3.3.4 Therefore it is a settled proposition that if the AO finds that the actual rent received is less than the fair rent for the reason that the assessee has received abnormally high interest-free security deposit, he can undertake necessary exercise in that behalf for determination of fair rent under s. 23(1)(a); however, notional interest on interest-free security deposit cannot be taken as a determinative factor to arrive at the 'fair rent'; rateable value, if correctly determined under the municipal laws, can be taken as ALV under s. 23(1)(a). In view of that, the addition of ` 81,84,246 made by the Ld.

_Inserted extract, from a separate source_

Calculated properties

(010)-oriented InGa$_{2}$P$_{2}$Sb surface (Imm2, orthorhombic), d$_{slab}$ = 10.3 Å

AO on account of the annual rental value of the property is accordingly, deleted and the learned Assessing Officer is directed to accept the annual letting value as shown by the appellant at ` 35,32,800/-
It can be noticed that M/s Rem Nord Lab P Ltd have been occupying the premises of the assessee since 1995 and the agreement is being renewed periodically. The AO has not shown that the fair rental value of the property was more than the rent received by the assessee. The agreement with M/s Visage studios was entered only in the preceding year and the assessee could fix the rental value on some other methodology depending upon market conditions. The same, in our view, would not render the agreements entered by the assessee with M/s Rem Nord Lab P Ltd since 1995 void. Hence we are of the view that the AO was not justified in determining the Annual Letting value of the property let out to M/s Rem Nord Lab P Ltd by taking the share of income of the assessee in lease rent as the basis. We notice that the Ld CIT(A) has analysed the facts in a proper perspective in accordance with the law and hence we do not find any reason to interfere with his decision rendered on this issue.
In the result, the appeal filed by the assessee is partly allowed and the appeal of the revenue is dismissed. Order has been pronounced in the Court on 15.2.2017.